As a child, my aunt worked in a poultry processing plant. The birds were plucked by hand, degutted by hand, and cut up with a pair of meat scissors. They were packaged and weighed by hand. Those scissor got dull and could be taken apart and sharpened-another job that disappeared. Plucking and evisceration is done now by machine, and it takes less than half the staff it took 50 years ago.

As a teen, I had a 1½ T truck and a loader. In a bucking crew, it took 4 - a driver, a loader on each side and someone on the truck to stack. With the loader, we could put 2 men on the truck and no one bucking - 3 man crew. With the bale wagon, you only needed one man to operate the wagon. With round bales a 70 year old can load the same tonnage as we did in half the time, move it miles away, and dump the bale wagon without touching the hay, stack it in a barn with a tractor and bale spears.

Automation is constant and productive increases are required to not fall behind. But what happens when there are no "entry level" jobs? What will people do? Do you expect the robot owner to share their wealth? Or do you expect those who adopt robotics to see a diminishing amount of business because their customers have no job and no money?

It makes analysis easier to push things out the extreme and then work backwards. $15 is actually too much almost. I'm not sure. It's in the grey area. Get it up to $25 and I'm sure that it won't be long before Mcdonald's has at most one manager working inside. But on the bright side, you likely will be able to get a fresh Mcdonald's meal any time of the day or night.
 

Terrel L. Shields

Elite Member
Gold Supporting Member
Joined
May 2, 2002
Professional Status
Certified General Appraiser
State
Arkansas
A small Pizza place I often patronize was, once again, shut down because they have small spaces and with only 4 usable tables cannot afford to have a waitress.
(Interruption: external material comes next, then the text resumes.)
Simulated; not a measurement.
{"formula": "Zn2Al5", "space_group": "C2/c", "property": "plasma frequency and Fermi velocity", "method": {"name": "r²SCAN", "program": "The DFT code and BoltzTraP2 26.3.1", "known_error": "In our tests on 28 metals, its plasma frequencies missed the measured ones by 13% in the median and were mostly too high, most of all in the magnets Fe and FeSn, at 1.7 and 2.6 times the measured."}, "notes": ["The sums over the Fermi surface are at 300 K, without spin–orbit coupling. The plasma frequency is Drude's, unscreened. All electrons are taken to have one mean free path λ, which isn't calculated. Correlations that make electrons heavier are left out."], "caution": "Some of these results are doubtful; see the notes after them.", "values": {"plasma_frequency_eV": 9.4, "rms_fermi_velocity_1e5_m_per_s": 12.4, "resistivity_times_mean_free_path_1e-16_ohm_m2": 7.4, "lowest_plasma_frequency_eV": 9.06, "highest_plasma_frequency_eV": 9.77, "resistivity_times_mean_free_path_along_best_axis_1e-16_ohm_m2": 7.07, "resistivity_times_mean_free_path_along_worst_axis_1e-16_ohm_m2": 7.87}, "structure": {"cell": {"a": 11.098, "b": 4.766, "c": 8.456, "beta": 92.82}, "sites": [["Zn", "8f", 0.0698, 0.1227, 0.3916], ["Al", "4e", 0, 0.6192, 0.25], ["Al", "8f", 0.1396, 0.3679, 0.0309], ["Al", "8f", 0.2154, 0.1351, 0.6793]], "relaxed_in": "r²SCAN", "starting_structure": "a calculated one from the Alexandria database"}, "ground_state": {"method": "r²SCAN", "program": "dft", "energy_above_hull_meV_per_atom": 81, "magnetic_order": "none"}, "notes_on_the_results": {"notes": ["The plasma frequency is 9.77 eV along b, 9.37 at 7° from a and 9.06 at 7° from the normal to the ab plane, with a root mean square of 9.40. On their own k-mesh, these sums have 0.35 states per eV and atom at the Fermi level.", "The resistivity times λ is 7.07 × 10⁻¹⁶ Ω m² along b, 7.30 at 5° from a and 7.87 at 5° from the normal to the ab plane, with a harmonic mean of 7.40.", "These figures aren't quite converged: between the two densest k-meshes that were used, the lowest, the middle and the highest plasma frequency differ by 0.32, 0.33 and 0.26 eV, and their root mean square by 3%.", "A check of the slopes at some points suggests that the interpolation makes the plasma frequency about 3% too low."]}, "run_times": {"this_property": ["r²SCAN single point with band energies, 22 runs (14 atoms, 225 k-points): from 9 s (bands at 105 k-points) to 43 s (bands at 1,765 k-points) on 16 vCPUs, summing to 10 min.", "BoltzTraP2, band interpolation and Boltzmann transport, 4 runs (14 atoms, 10 bands): from 26 s (264 irreducible k-points) to 47 s (1,990 irreducible k-points) on 4 vCPUs (AMD EPYC), summing to 2.2 min.", "BoltzTraP2, band interpolation and Boltzmann transport, 2 runs (14 atoms, 10 bands): 3.1 min (5,473 irreducible k-points) and 16 min (15,892 irreducible k-points) on 32 vCPUs.", "Together these used 13 vCPU-hours."]}}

So it is carry out only. The normal six people there are now down to 3, sometimes 4. I picked a pizza up at noon. 3 working, including the owner. They can't hold out much longer. This time last year, the place would be at its capacity plus about the same amount of carry out they do now. It's capacity is only about 50 to begin with. But with 6' restrictions they'd be down to 20 or less. It's just not worth putting someone on the floor for that few people.
 

NachoPerito

Senior Member
Joined
Jul 25, 2012
Professional Status
Certified General Appraiser
State
Washington
Washington state is at $13.69/hour now so it wouldn't be a big change for us.$15/hour would have a much different effect based on geography and is hard to implement nationwide when the median income is so different in different places. Sometimes people find the value in work and it can be good for their mental health. This is an argument against a $15/hour across the board increase because it would lead to business owners trying to reduce their staff.